1. What is a 529 Plan?
A 529 Plan, also known as a Qualified Tuition Program from Section 529 of the Internal Revenue Code, is an account used to save for qualified education expenses for elementary, secondary, or higher education.
2. What are the benefits of a 529 Plan?
- 529 plans offer tax-free investment growth on earnings.
- Withdrawals are tax free when used for qualified education expenses.
- Some states offer an additional tax benefit to deduct the contributions made to their state 529 plan.
3. What expenses qualify?
Qualified education expenses are expenses required for the enrollment or attendance of the student at an eligible education institution.
- For elementary or secondary school, tuition is the only expense that qualifies and can be no more than $10,000 per year.
- For higher education qualified expenses are
- Tuition and fees
- Room and board
- Textbooks, supplies, and equipment
- Computer and peripheral equipment (like a printer)
- With the passage of the SECURE Act by Congress in 2019, qualified education expenses have been expanded to include student loan payments and costs associated with approved apprenticeship programs. A lifetime limit of $10,000 can be withdrawn from the 529 plan and used to repay the student’s student loans and an additional $10,000 may be used to repay a sibling’s student loans.
4. What expenses do not qualify?
Expenses that are not required for enrollment or attendance at the eligible education institution are non-qualified expenses:
- Transportation and travel costs
- College application and testing fees
- Extracurricular activity fees
- Parking fees
5. What happens if a distribution is taken for non-qualified expenses?

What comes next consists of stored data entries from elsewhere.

P -0.795 -4.196 4.41
P -0.782 -9.883 4.452
P -10.567 -18.584 5.968
P -9.346 -15.735 5.964
P -3.653 -15.728 5.966
P -4.881 -12.887 5.97
P -9.323 -10.047 5.955
P -3.636 -10.036 5.967
P -4.903 -7.179 5.97
Co -8.555 -17.768 6.324
Co -5.66 -14.907 6.321
Co -2.872 -12.071 6.323
Co -8.441 -12.017 6.318
Co -11.342 -9.201 6.315
Co -5.641 -9.203 6.322
Co -2.909 -6.353 6.326
Co -0.013 -9.342 6.365
Co -10.541 -12.881 6.663
As -6.378 -17.105 7.024
As -7.873 -14.256 7.013
As -2.171 -14.254 7.023
As -0.696 -11.451 7.04
As -6.315 -11.383 7.046
As -7.842 -8.566 7.016
As -2.154 -8.573 7.016
As -0.787 -5.63 7.015
As -9.179 -11.424 8.546
As -10.68 -19.963 8.571
As -9.204 -17.122 8.576
As -3.534 -17.114 8.578
As -10.651 -14.306 8.597
As -5.004 -14.263 8.573
As -3.518 -11.419 8.579
As -4.997 -8.566 8.573
Co -0.02 -6.39 9.236
Co -8.493 -20.623 9.273
Co -5.714 -17.767 9.278
Co -8.485 -14.927 9.293
Co -2.816 -14.914 9.274
Co -5.697 -12.068 9.288
Co -0.031 -12.077 9.287
Co -2.813 -9.225 9.279
P -7.73 -18.595 9.633
P -0.795 -15.751 9.604
P -6.473 -15.742 9.63
P -7.717 -12.901 9.624
P -2.044 -12.893 9.636
P -0.807 -10.06 9.637
P -6.471 -10.043 9.632
P -2.048 -7.201 9.613

Co in place of one P atom (As32Co33P31, charge -3, atomic moments summing to 3 μB), loosely relaxed in r2SCAN:
96
Lattice="0 -11.3963 0 0 -5.6982 10.403 -11.3609 -5.6982 0" pbc="T T T"
P -9.321 -15.589 0.777
P -4.888 -12.751 0.767
P -10.568 -12.749 0.774
P -9.317 -9.899 0.771
P -3.632 -9.901 0.764
P -10.567 -7.051 0.761
P -4.889 -7.053 0.772
P -3.629 -4.206 0.769
Co -11.33 -16.425 1.118
Co -8.55 -13.566 1.129
Co -11.327 -10.716 1.12
Co -5.652 -10.724 1.12
Co -8.549 -7.875 1.126
Co -2.876 -7.876 1.111
Co -5.649 -5.022 1.127
Co -2.868 -2.177 1.114
As -6.372 -14.22 1.828
As -7.848 -11.373 1.834
As -2.154 -11.373 1.82
As -6.365 -8.526 1.824
As -0.692 -8.524 1.799
As -7.846 -5.671 1.827
As -2.149 -5.678 1.819
As -0.676 -2.826 1.819
As -10.694 -17.064 3.369
As -9.243 -14.22 3.424
As -3.523 -14.226 3.368
As -10.683 -11.416 3.424
As -5.004 -11.375 3.372
As -9.211 -8.531 3.376
As -3.52 -8.523 3.372
As -4.999 -5.675 3.373
Co -0.083 -7.898 3.968
Co -8.495 -16.425 4.069
Co -5.717 -13.574 4.072
Co -0.033 -13.569 4.065
Co -8.49 -10.718 4.078
Co -2.819 -10.734 4.061
Co -5.714 -7.873 4.065
Co -2.811 -5.024 4.066
P -6.485 -15.599 4.424
P -2.046 -12.75 4.421
P -6.472 -9.896 4.429
P -0.796 -9.89 4.437
P -7.736 -7.052 4.43
P -2.022 -7.057 4.423
P -0.79 -4.204 4.428
P -7.734 -12.746 4.456
P -10.565 -18.589 5.97
P -9.364 -15.727 5.954
P -3.643 -15.744 5.966
P -4.879 -12.889 5.97
P -9.325 -10.059 5.981
P -3.635 -10.048 5.964
P -4.893 -7.181 5.965
Co -8.551 -17.764 6.326
Co -5.661 -14.91 6.319
Co -10.517 -12.977 6.254
Co -2.87 -12.088 6.32
Co -11.333 -9.2 6.319
Co -5.635 -9.202 6.321
Co -2.892 -6.369 6.314
Co -8.416 -11.988 6.352
Co -0.037 -9.394 6.357
As -6.373 -17.105 7.021
As -2.157 -14.275 7.018
As -7.885 -14.232 7.011
As -0.699 -11.472 7.046
As -6.312 -11.382 7.044
As -7.841 -8.563 7.015
As -2.147 -8.584 7.006
As -0.673 -5.72 6.993
As -10.665 -14.245 8.514
As -9.194 -11.415 8.549
As -10.682 -19.966 8.573
As -9.21 -17.109 8.574
As -3.517 -17.116 8.561
As -5.005 -14.259 8.566
As -3.516 -11.416 8.572
As -4.996 -8.561 8.57
Co -8.491 -20.612 9.275
Co -5.714 -17.76 9.273
Co -8.491 -14.91 9.279
Co -2.815 -14.914 9.265
Co -5.695 -12.062 9.284
Co -0.035 -12.069 9.282
Co -2.811 -9.22 9.272
Co -0.025 -6.378 9.281
P -7.736 -18.584 9.63
P -0.794 -15.759 9.599
P -6.478 -15.734 9.624
P -7.726 -12.883 9.624
P -2.044 -12.889 9.627
P -6.475 -10.037 9.63
P -0.785 -10.037 9.613
P -2.038 -7.196 9.611

As in place of one Co atom (As33Co31P32, charge +2), relaxed in r2SCAN:
96
Lattice="0 -11.3963 0 0 -5.6982 10.403 -11.3609 -5.6982 0" pbc="T T T"
P -4.873 -7.228 0.568
P -9.344 -15.569 0.756
P -10.569 -12.747 0.772
P -4.87 -12.736 0.778
P -9.332 -9.894 0.761
P -3.622 -9.924 0.771
P -10.584 -7.059 0.763
P -3.442 -4.18 0.77
Co -11.335 -16.418 1.123
Co -8.556 -13.558 1.139
Co -11.334 -10.724 1.122
Co -5.646 -10.718 1.131
Co -8.558 -7.867 1.115
Co -2.883 -7.885 1.101
Co -2.857 -2.164 1.133
As -5.749 -4.816 1.267
As -2.142 -11.375 1.839
As -7.848 -11.343 1.837
As -6.37 -8.503 1.821
As -0.68 -8.53 1.828
As -0.679 -2.83 1.834
As -8.046 -5.723 1.883
As -2.153 -5.731 1.87
As -6.429 -13.983 1.986
As -10.695 -17.082 3.387
As -9.211 -14.229 3.399
As -3.521 -14.221 3.405
As -10.674 -11.379 3.374
As -4.983 -11.361 3.394
As -9.211 -8.542 3.378
As -3.522 -8.543 3.363
As -4.949 -5.737 3.621
Co -8.481 -16.429 4.086
Co -5.709 -13.558 4.12
Co -0.027 -13.576 4.079
Co -8.489 -10.731 4.073
Co -2.799 -10.722 4.079
Co -5.723 -7.899 4.054
Co -0.03 -7.875 4.076
Co -2.798 -5.021 4.12
P -2.032 -12.749 4.437
P -6.475 -9.91 4.434
P -0.794 -9.892 4.438
P -7.734 -7.078 4.448
P -2.04 -7.055 4.435
P -0.781 -4.203 4.44
P -6.463 -15.603 4.478
P -7.738 -12.753 4.456
P -10.559 -18.581 5.98
P -9.315 -15.734 5.983
P -3.616 -15.723 6.009
P -10.568 -12.879 5.975
P -4.862 -12.874 5.982
P -9.316 -10.037 5.974
P -3.628 -10.036 5.975
P -4.884 -7.181 5.979
Co -8.546 -17.759 6.329
Co -11.327 -14.906 6.327
Co -8.556 -12.057 6.326
Co -2.854 -12.054 6.328
Co -11.32 -9.207 6.329
Co -5.643 -9.218 6.326
Co -2.856 -6.363 6.342
Co -5.642 -14.9 6.353
As -6.364 -17.104 7.039
As -7.837 -14.255 7.029
As -2.132 -14.245 7.032
As -6.363 -11.423 6.973
As -0.674 -11.402 7.026
As -7.835 -8.562 7.017
As -2.145 -8.554 7.017
As -0.678 -5.705 7.029
As -10.669 -19.954 8.575
As -9.201 -17.112 8.578
As -3.517 -17.121 8.583
As -10.673 -14.255 8.569
As -4.975 -14.33 8.551
As -9.211 -11.408 8.567
As -3.516 -11.428 8.555
As -4.985 -8.555 8.571
Co -5.701 -12.118 9.176
Co -8.489 -20.618 9.264
Co -5.71 -17.778 9.294
Co -8.49 -14.911 9.278
Co -2.795 -14.93 9.276
Co -0.024 -12.062 9.277
Co -2.804 -9.217 9.266
Co -0.025 -6.364 9.275
P -6.48 -10.07 9.48
P -7.732 -18.589 9.632
P -6.48 -15.753 9.63
P -0.785 -15.738 9.622
P -7.719 -12.885 9.6
P -2.03 -12.894 9.614
P -0.784 -10.04 9.615
P -2.03 -7.183 9.625

As -8.7 -7.477 -10.789
As -15.521 -5.629 -10.778
As -15.554 -1.875 -10.821
As -15.555 1.867 -10.83
As -15.532 5.619 -10.777
As -8.696 7.461 -10.799
Se -17.907 -1.903 -9.877
Se -11.011 0.001 -9.897
Se -17.919 1.883 -9.886
Se -11.014 -7.453 -9.832
Se -17.837 -5.703 -9.795
Se -11.038 -3.71 -9.808
Se -11.036 3.716 -9.815
Se -17.858 5.673 -9.816
Se -11.008 7.45 -9.838
Se -7.766 -1.835 -9.305
Se -7.763 1.833 -9.315
Se -7.824 -5.556 -9.158
Se -14.692 -3.708 -9.168
Se -14.697 0.004 -9.193
Se -14.707 3.706 -9.177
Se -7.814 5.57 -9.163
Se -14.579 -7.475 -9.1
Se -14.595 7.457 -9.105
As -17.052 -3.708 -8.278
As -10.128 -1.861 -8.316
As -10.136 1.88 -8.324
As -17.081 3.716 -8.304
As -10.17 5.523 -8.253
As -10.18 -5.514 -8.245
As -17.015 0.01 -8.19
As -16.855 -7.543 -8.055
As -16.875 7.529 -8.037
Se -12.649 -5.576 -6.763
Se -5.83 -3.707 -6.795
Se -12.595 -1.836 -6.835
Se -5.828 0.004 -6.782
Se -12.596 1.839 -6.842
Se -5.833 3.723 -6.779
Se -12.644 5.577 -6.783
Se -16.274 -1.855 -6.403
Se -16.278 1.85 -6.4
Se -16.255 -5.546 -6.321
Se -9.394 -3.722 -6.336
Se -9.341 0.003 -6.284
Se -9.393 3.724 -6.341
Se -16.253 5.545 -6.341
As -11.581 0.006 -5.451
As -11.635 3.701 -5.457
As -11.632 -3.691 -5.445
As -4.819 -1.859 -5.43
As -4.815 1.873 -5.422
As -8.054 -1.857 -4.115
As -14.827 0 -4.089
As -8.051 1.844 -4.111
As -14.73 -3.699 -4.033
As -14.733 3.701 -4.029
Se -10.257 -1.838 -3.119
Se -3.41 0.007 -3.134
Se -10.25 1.848 -3.12
Se -7.013 -0.007 -2.75
Se -13.82 -1.774 -2.706
Se -13.825 1.776 -2.707
As -9.437 -0.014 -1.255
Se -11.747 0.003 -0.212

The earnings portion of the distribution will incur income tax and a 10% penalty. You will never be taxed or penalized on the portion of the distribution that is from your contributions.
6. What if my child receives a scholarship?
This is an exception to the penalty rule above. If the scholarship is tax-free, the IRS will allow you to take a distribution up to the amount of the scholarship penalty free, but the earnings portion of the distribution will incur income tax.
7. Can I transfer funds from one 529 account to another?
Yes, funds can be rolled over or transferred from one 529 account to another 529 account if the beneficiary of the other 529 is a member of the original beneficiary’s family. For 529 purposes, family members of the original beneficiary include the original beneficiary’s sibling, parent, child, or first cousin.